**Exercise aim:** Gather all lines in the records below that include the word "value".

Material to process section start

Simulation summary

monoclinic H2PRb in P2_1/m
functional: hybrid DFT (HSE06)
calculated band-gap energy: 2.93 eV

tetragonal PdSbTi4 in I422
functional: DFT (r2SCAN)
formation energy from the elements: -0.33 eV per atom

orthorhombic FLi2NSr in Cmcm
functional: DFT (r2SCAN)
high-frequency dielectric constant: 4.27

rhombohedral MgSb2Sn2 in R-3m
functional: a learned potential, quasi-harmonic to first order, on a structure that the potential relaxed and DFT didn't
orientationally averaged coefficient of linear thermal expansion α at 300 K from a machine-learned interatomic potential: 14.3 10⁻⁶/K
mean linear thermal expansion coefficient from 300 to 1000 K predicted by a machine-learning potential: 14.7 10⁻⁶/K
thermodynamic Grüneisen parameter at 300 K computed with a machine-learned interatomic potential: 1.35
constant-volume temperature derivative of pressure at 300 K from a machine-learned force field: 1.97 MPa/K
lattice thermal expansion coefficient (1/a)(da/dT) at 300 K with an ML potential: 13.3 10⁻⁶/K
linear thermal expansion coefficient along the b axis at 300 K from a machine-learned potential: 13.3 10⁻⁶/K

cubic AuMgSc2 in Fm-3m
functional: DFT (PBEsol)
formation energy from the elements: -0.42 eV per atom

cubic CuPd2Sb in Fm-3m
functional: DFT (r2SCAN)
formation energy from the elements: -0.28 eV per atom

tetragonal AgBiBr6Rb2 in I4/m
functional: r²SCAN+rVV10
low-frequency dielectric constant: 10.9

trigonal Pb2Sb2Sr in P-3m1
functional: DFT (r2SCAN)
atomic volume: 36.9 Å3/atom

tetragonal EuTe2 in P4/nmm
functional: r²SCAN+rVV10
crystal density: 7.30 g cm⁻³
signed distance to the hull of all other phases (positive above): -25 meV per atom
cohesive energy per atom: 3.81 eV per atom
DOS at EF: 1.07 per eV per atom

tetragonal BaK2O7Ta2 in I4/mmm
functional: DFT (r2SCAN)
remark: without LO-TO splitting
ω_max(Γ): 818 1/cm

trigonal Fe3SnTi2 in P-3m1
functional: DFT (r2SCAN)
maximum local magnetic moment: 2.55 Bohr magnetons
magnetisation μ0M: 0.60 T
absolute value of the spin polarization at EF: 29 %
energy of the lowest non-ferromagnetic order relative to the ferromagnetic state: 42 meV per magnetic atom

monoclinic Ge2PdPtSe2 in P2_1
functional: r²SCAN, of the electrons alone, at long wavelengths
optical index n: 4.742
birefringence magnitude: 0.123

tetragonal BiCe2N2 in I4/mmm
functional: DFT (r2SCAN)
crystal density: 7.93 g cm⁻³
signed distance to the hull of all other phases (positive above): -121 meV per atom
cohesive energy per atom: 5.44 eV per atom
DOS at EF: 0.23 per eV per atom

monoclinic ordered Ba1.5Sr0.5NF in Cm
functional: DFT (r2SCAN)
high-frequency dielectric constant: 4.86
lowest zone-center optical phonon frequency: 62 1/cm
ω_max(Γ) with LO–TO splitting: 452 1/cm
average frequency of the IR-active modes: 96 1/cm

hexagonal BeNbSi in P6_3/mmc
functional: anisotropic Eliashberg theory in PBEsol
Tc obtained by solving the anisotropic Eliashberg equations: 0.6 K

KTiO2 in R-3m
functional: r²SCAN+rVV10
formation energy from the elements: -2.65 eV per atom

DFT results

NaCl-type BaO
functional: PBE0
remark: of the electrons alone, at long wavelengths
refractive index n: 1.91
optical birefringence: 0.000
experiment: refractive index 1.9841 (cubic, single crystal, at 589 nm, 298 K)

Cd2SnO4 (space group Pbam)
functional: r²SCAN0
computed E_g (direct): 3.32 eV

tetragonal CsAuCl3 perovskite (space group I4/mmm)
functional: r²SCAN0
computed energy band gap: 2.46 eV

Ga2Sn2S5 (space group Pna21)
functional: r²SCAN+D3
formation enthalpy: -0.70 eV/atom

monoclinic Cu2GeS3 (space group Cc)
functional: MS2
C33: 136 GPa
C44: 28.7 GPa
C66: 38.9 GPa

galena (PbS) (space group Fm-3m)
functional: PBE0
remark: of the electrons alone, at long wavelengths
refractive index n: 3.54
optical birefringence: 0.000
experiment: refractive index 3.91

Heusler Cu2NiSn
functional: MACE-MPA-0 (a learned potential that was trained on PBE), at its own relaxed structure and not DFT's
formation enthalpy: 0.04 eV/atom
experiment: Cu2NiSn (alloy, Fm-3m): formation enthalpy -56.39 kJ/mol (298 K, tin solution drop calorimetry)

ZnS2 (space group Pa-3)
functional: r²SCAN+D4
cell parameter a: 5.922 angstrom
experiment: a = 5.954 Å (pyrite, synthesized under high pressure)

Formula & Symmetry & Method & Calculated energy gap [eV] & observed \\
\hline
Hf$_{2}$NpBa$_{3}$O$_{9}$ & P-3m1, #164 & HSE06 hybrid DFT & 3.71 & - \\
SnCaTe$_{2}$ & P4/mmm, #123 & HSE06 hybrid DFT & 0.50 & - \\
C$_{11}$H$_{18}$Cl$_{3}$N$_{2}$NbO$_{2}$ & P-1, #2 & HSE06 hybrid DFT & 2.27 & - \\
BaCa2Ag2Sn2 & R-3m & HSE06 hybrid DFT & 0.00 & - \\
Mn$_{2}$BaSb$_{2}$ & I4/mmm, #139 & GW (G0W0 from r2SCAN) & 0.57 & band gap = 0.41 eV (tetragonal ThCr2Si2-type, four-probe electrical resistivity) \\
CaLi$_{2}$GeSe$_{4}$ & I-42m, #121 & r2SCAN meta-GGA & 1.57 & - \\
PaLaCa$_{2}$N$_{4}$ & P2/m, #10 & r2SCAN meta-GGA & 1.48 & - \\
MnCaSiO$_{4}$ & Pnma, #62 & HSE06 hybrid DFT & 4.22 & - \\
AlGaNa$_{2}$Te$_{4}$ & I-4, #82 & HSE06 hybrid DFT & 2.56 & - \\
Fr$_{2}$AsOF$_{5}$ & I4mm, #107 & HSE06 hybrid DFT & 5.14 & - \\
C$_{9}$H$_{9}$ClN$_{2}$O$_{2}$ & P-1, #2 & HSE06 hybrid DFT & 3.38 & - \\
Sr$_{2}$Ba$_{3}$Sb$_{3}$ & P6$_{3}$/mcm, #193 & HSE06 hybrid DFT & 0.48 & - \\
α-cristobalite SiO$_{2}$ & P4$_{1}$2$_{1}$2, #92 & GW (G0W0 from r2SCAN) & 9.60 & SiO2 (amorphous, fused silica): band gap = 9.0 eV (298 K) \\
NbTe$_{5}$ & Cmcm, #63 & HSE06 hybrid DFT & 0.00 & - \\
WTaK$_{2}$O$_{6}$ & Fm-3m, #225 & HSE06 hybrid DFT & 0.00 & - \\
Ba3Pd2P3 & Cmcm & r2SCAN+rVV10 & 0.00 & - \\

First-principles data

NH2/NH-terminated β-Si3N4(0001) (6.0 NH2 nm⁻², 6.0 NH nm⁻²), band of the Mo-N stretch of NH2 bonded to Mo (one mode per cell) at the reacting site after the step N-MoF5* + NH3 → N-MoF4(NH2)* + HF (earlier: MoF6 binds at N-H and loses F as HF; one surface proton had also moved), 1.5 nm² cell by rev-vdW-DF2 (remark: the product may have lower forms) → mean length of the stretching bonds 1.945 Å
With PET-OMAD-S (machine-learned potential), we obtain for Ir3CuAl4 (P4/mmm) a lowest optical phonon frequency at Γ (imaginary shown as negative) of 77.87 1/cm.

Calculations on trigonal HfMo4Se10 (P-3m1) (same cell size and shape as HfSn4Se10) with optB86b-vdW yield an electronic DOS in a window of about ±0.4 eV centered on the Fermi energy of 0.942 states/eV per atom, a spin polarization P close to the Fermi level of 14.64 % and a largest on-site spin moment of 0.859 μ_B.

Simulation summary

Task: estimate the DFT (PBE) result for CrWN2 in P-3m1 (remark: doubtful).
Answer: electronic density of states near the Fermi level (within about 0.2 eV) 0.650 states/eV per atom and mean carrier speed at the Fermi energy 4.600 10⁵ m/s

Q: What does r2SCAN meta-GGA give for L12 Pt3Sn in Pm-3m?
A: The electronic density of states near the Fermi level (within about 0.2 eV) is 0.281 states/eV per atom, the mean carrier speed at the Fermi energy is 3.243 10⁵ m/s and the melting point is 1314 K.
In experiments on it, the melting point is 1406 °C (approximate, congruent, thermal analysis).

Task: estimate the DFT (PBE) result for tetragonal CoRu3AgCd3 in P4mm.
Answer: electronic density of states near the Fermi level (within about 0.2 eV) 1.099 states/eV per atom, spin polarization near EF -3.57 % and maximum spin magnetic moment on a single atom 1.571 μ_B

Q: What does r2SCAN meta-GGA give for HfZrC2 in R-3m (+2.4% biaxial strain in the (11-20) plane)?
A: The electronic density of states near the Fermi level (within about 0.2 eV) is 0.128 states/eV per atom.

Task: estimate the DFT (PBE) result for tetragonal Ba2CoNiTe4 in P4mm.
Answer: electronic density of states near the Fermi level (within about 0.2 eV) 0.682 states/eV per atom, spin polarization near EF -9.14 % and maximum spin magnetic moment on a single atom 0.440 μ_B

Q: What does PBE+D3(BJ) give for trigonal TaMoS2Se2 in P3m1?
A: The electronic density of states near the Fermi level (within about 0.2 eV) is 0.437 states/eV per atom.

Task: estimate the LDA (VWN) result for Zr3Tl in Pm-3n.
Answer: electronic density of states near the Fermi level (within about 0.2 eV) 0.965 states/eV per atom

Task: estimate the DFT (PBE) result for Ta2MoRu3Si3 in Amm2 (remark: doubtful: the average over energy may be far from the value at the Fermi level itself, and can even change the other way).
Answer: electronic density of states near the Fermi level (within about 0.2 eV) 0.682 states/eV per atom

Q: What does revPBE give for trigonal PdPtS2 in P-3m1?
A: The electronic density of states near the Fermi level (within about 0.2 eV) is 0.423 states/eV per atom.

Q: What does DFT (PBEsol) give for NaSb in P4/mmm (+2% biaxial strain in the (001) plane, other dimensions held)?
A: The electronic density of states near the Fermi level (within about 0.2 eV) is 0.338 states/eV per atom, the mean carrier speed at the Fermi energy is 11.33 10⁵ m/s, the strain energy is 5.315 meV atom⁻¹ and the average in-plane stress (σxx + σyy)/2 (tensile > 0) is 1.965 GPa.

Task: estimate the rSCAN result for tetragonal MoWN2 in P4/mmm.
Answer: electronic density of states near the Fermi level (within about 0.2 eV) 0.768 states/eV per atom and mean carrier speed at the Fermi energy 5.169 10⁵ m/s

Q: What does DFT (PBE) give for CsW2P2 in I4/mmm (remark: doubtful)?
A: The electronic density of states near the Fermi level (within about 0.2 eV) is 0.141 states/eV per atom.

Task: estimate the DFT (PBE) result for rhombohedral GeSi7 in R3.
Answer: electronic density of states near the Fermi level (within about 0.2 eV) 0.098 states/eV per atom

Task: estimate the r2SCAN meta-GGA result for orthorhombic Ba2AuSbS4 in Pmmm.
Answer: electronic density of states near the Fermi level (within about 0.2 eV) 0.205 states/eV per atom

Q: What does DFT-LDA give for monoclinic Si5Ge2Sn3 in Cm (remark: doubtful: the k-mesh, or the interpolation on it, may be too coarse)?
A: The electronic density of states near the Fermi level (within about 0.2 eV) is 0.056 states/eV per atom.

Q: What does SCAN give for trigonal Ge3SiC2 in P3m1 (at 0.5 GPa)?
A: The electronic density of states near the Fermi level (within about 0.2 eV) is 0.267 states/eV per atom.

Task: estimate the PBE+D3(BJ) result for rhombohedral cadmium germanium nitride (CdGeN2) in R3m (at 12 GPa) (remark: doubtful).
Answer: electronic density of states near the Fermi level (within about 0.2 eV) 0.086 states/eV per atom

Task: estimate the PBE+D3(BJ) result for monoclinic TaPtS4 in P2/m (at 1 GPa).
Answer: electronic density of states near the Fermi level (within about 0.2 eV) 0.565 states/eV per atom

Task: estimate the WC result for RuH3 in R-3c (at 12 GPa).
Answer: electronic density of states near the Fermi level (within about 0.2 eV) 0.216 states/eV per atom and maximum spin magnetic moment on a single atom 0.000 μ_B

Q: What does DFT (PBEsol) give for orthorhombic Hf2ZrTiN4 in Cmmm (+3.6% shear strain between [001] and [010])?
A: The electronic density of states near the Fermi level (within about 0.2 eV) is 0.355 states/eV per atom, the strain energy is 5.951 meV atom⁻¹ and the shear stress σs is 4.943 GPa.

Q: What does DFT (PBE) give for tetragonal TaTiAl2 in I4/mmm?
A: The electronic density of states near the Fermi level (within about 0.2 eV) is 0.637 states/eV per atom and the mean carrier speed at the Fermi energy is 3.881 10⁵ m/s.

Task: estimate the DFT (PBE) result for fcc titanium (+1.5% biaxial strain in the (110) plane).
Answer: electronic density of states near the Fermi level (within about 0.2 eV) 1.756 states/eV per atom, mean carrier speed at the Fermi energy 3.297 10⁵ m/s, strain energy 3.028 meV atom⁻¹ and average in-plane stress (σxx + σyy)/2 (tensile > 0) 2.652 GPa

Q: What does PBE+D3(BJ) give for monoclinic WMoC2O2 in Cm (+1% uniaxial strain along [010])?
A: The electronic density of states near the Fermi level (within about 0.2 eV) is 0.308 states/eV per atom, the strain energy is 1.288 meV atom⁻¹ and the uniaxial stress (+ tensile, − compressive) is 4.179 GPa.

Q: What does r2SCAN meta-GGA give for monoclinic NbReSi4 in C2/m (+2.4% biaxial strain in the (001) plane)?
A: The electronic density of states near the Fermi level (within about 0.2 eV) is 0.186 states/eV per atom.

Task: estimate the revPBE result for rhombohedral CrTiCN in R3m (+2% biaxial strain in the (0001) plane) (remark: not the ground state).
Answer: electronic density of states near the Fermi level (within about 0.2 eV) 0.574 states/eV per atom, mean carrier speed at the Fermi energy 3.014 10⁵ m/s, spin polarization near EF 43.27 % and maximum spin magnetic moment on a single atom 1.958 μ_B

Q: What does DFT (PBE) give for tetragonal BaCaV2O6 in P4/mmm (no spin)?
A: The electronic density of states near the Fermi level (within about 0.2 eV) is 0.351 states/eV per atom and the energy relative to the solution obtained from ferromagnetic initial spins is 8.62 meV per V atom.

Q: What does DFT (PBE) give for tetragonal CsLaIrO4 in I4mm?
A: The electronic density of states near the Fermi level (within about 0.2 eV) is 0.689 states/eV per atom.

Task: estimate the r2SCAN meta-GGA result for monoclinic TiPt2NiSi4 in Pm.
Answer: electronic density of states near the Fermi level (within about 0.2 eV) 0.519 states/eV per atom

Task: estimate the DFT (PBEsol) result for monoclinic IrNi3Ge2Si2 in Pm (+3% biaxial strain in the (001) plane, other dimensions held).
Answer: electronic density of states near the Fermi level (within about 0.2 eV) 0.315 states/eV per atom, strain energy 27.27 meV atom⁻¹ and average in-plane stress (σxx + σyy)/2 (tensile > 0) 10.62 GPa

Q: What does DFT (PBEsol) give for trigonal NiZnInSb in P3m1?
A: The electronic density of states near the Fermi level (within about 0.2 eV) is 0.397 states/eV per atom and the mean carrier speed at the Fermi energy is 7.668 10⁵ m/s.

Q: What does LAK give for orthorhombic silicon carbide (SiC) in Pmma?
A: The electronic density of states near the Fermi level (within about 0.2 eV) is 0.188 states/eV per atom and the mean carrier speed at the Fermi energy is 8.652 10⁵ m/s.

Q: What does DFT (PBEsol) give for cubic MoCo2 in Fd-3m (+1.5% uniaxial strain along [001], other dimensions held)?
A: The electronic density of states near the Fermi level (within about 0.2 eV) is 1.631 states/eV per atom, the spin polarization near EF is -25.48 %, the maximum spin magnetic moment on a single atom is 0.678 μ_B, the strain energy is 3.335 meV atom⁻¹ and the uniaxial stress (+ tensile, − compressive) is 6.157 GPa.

Material to process section end

**Your solution:**
absolute value of the spin polarization at EF: 29 %
Task: estimate the DFT (PBE) result for Ta2MoRu3Si3 in Amm2 (remark: doubtful: the average over energy may be far from the value at the Fermi level itself, and can even change the other way).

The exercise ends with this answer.